Churches of Cusco: Art with Incan Wings, Part 1

This first morning in Cusco began with a leisurely breakfast at a hotel that was built over the foundations of an Incan palace. In fact you can see the foundation from the street.

 

 

The breakfast room overlooks a beautiful courtyard. And the bonus is that the walls of the hotel are covered with Native American Catholic art called the Cusco school. This was wonderful because photography was not allowed in churches and museum so the photos I took of the hotel walls give a person a taste of this Native American art.

 

After breakfast we began our walk to the central square called Plaza de Armas which was constructed by the Spanish around the square that was central to the Incan empire.

The cathedral was built over the palace of the Incan king and the cathedral dominates the square with an architectural bearing that is imposing indeed. The cathedral houses a treasury of altar retablos and painting and carvings by the Incan artists. The artistic skill of the native Incan artisans was cultivated by the Spanish, who brought an Italian artist whose name was Bernardo Bitti who opened a studio for the Native Americans. They studied European art but were encouraged by the church to reinterpret European art with Native American motives to promote the Catholic faith.

For example they studied Raphael’s Madonna with a Goldfinch but substitued a local bird familiar to the Incan people. The synthesis the church encouraged in the 16th century is inspiring in that they did not impose a European canon of art but let that tradition live in relation with a pre-existing culture to bring about a new tradition rooted in the artistry of the Native Americans. What an exceptional way to inculturate the gospel. In the pre-Christian Incan art angels loomed large so in the Incan Christian art angels took on that aspect with colorful wings.
    

We then proceeded to Saint Peter church and spent the morning at a lively and colorful market.

From there we went to La Merced. This church houses a fine collection of Native American Catholic art. Three pieces intrigued me. When I entered to my right I saw the largest seven silver candle sticks I had ever seen. It was a very costly work of silver and I thought to myself, “This is a menorah.” And it was! This was a gift of the local Jewish community in the 17th century to the Mercedarian order. I was not aware of a weathly Jewish community in Cusco.

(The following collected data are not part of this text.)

Task: estimate the RPBE result for a Nb6LiO12(101) slab [P-1].
Answer: RPBE E_ads(N2, molecular) -0.58 eV

Q: What does r2SCAN give for an AuCs2Si(100) slab [I-42m]?
A: The surface energy γ is 0.11 J/m2.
First-principles data

We ran r2SCAN+rVV10 on an Al monomer on bare NiAl(110) and found that its distance to the nearest Ni atom (at its lowest site) is 2.34 Å, its height above the clean surface's outermost atom (at its lowest site) is 1.74 Å, its Bader charge (at its lowest site) is 0.82 e and its magnitude of its Hirshfeld spin moment (at its lowest site) is 0.28 μB.
We ran r2SCAN+rVV10 on an isolated Cu adatom on Cu(111) with 0.25 ML of Ni substituted into the surface layer (remark: the added element's arrangement is assumed) and found that its distance to the nearest Ni atom (at its lowest site) is 2.28 Å, its height above the clean surface's outermost atom (at its lowest site) is 1.77 Å, its Bader charge (at its lowest site) is 0.06 e and its magnitude of its Hirshfeld spin moment (at its lowest site) is 0.00 μB.
We ran RPBE on a single Ni adatom on one layer of pseudomorphic Ni on Co(0001) (remark: the added element's arrangement is assumed) and found that its distance to the nearest Ni atom (at the easiest hop's saddle) is 2.29 Å, its height above the clean surface's outermost atom (at the easiest hop's saddle) is 1.82 Å, its Bader charge (at the easiest hop's saddle) is 0.04 e and its magnitude of its Hirshfeld spin moment (at the easiest hop's saddle) is 0.85 μB.
When a sulfur adatom on nickel (111) is calculated with RPBE, the distance to the nearest Ni atom (at its lowest site) is 2.15 Å, the height above the clean surface's outermost atom (at its lowest site) is 1.62 Å, the Bader charge (at its lowest site) is -0.49 e, the magnitude of its Hirshfeld spin moment (at its lowest site) is 0.09 μB and the energy in the hcp hollow less that in the fcc hollow is 0.050 eV.
We ran PBEsol on a Ru monomer on a pseudomorphic Ni monolayer supported on Ru(0001) (remark: the added element's arrangement is assumed) and found that its distance to the nearest Ni atom (at the easiest hop's saddle) is 2.23 Å, its height above the clean surface's outermost atom (at the easiest hop's saddle) is 1.46 Å, its Bader charge (at the easiest hop's saddle) is -0.01 e and its magnitude of its Hirshfeld spin moment (at the easiest hop's saddle) is 2.03 μB.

crystal & symmetry & system & theory & result \\
\hline
rhombohedral antimony(III) selenide & R-3m & - & the Wannier-Mott model (on r²SCAN's masses and permittivity) & Wannier-Mott exciton radius 180.8 Å; exciton binding energy in the hydrogenic Wannier model 0.002 eV \\
trigonal Pd$_{2}$In$_{3}$ intermetallic & P-3m1 & - & r²SCAN+rVV10 & calculated bandgap 0.00 eV \\
SnSiO4 & I41/amd & - & DFT-r2SCAN & hole effective mass in the heaviest direction 5.89 m_e; splitting between the top two valence bands at the VBM 0.34 eV; minimum energy separation to the next conduction band for states near the CBM 1.94 eV; minimum splitting between the top two valence bands near the VBM 0.26 eV \\
rhombohedral Mg$_{2}$GaSbO$_{6}$ & R3 & - & DFT-HSE06 & V/N 10.3 Å^3/atom \\
trigonal Mg$_{2}$Sn(CN$_{2}$)N$_{2}$ & P-3m1 & - & DFT-r2SCAN & calculated bandgap 3.28 eV \\
Co3Al2Si4 & P-3m1 & - & DFT-r2SCAN & spectral bandwidth of optical hyperbolicity 0.00 eV; chroma 20; CIE 1976 lightness (L*) 76; color coordinate a* 6; colour coordinate b* 19; minimum ħω_p over polarizations 4.88 eV \\
tetragonal KIBr$_{4}$ & I4/mcm & - & r²SCAN+rVV10 & V/N 35.7 Å^3/atom \\
tetragonal CaNiC (calcium nickel carbide) & P4$_{2}$/mmc & - & DFT-r2SCAN & ΔE$_{f}$ -0.04 eV/atom \\
orthorhombic Nb$_{5}$B$_{8}$F$_{2}$ & Immm & - & DFT-r2SCAN & lowest intraband plasma frequency over all polarization directions 0.52 eV; highest Drude plasma frequency along any direction 6.45 eV; RMS Fermi velocity v$_{F}$,rms 5.73 10⁵ m/s; ρλ 12.3 10⁻¹⁶ Ω m²; resistivity times electron mean free path along the axis where the product is smallest 7.3 10⁻¹⁶ Ω m²; ρλ figure of merit along the least favorable axis 655.6 10⁻¹⁶ Ω m² \\
SnNb2O6 & C2/c & - & DFT-r2SCAN & DOS effective mass of electrons m$_{de}$ 5.42 m_e; minimum directional electron effective mass 1.75 m_e; effective electron mass m$_{n}$* in the direction of largest mass 4.66 m_e; energy separation to the next conduction band at the CBM 0.49 eV; hole DOS mass 1.77 m_e; minimum eigenvalue of the hole effective-mass tensor 0.47 m_e \\
rhombohedral K$_{3}$NaBaSb$_{2}$ (potassium sodium barium antimonide) & R3m & element: Ba & r²SCAN+rVV10, harmonic & RMS displacement of Ba along one axis at 298 K (r2SCAN+rVV10) 0.224 Å \\
KCu3Te2 & C2/m & - & HSE06 with spin-orbit coupling & calculated bandgap 1.27 eV \\
triclinic barium cadmium diphosphate (BaCdP$_{2}$O$_{7}$) & P-1 & - & r²SCAN+rVV10 & mass density 4.79 g/cm^3; energy above the convex hull of competing phases -23 meV/atom; cohesive energy E$_{c}$ 5.42 eV/atom \\
tetragonal YCu$_{2}$Si$_{2}$ (yttrium copper silicide) & I4/mmm & - & r²SCAN+rVV10 & spin polarization of the current (negative for minority spin) 0.0 % \\
orthorhombic CaIn$_{2}$Sn$_{2}$ intermetallic & Cmmm & pH: 7 & a Pourbaix diagram (r²SCAN, with tabulated energies of ions and oxides) & Pourbaix decomposition energy at pH 7 and 1.23 V 5.16 eV/atom; dissolved plus gaseous atom fraction on an O- and H-free basis (pH = 7, E = 1.23 V) 20 %; volume of oxygen-bearing solid decomposition products relative to the original volume at 1.23 V and pH 7 1.5 \\
orthorhombic LiMg$_{2}$In$_{2}$ intermetallic & Cmmm & nonmagnetic calculation & DFT-r2SCAN & ΔE$_{f}$ -0.20 eV/atom \\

Church of Mercy. Unusual baroque facade with columns with carefully wrapped grape leaves.

 

Cloister of Mercy Church

 

Cloister of Mercy Church

 

Vestments in museum

 

La Merced or the Church of Mercy contains one of the most priceless treasuries in the city. It houses a monstrance that is of solid gold and more than a meter high. The monstrance is encrusted with thousands of precious stones and has the second largest pearl in the world. This monstrance is called the Custodia.

     

The choir. Le Merced belongs to the Mercedarian Order.

One statue of a Pieta caught my eye. (Here is an image of it, from a user on Flickr). It was not large but perfectly proportioned. Our Lady looked like an Incan princess drapped in Incan cloth and Our Lord was in her arms in the same beautiful cloth with the headdress of an Incan warrior. Indeed he was a valiant warrior who confronted death and won victory through bravery and destroyed even the prince of death himself. I was overwhelmed by the skill of these Native American Indians.

Leaving the church we decided to hop on a local open-air tour bus and take an hour tour around the city. We saw more Incan ruins.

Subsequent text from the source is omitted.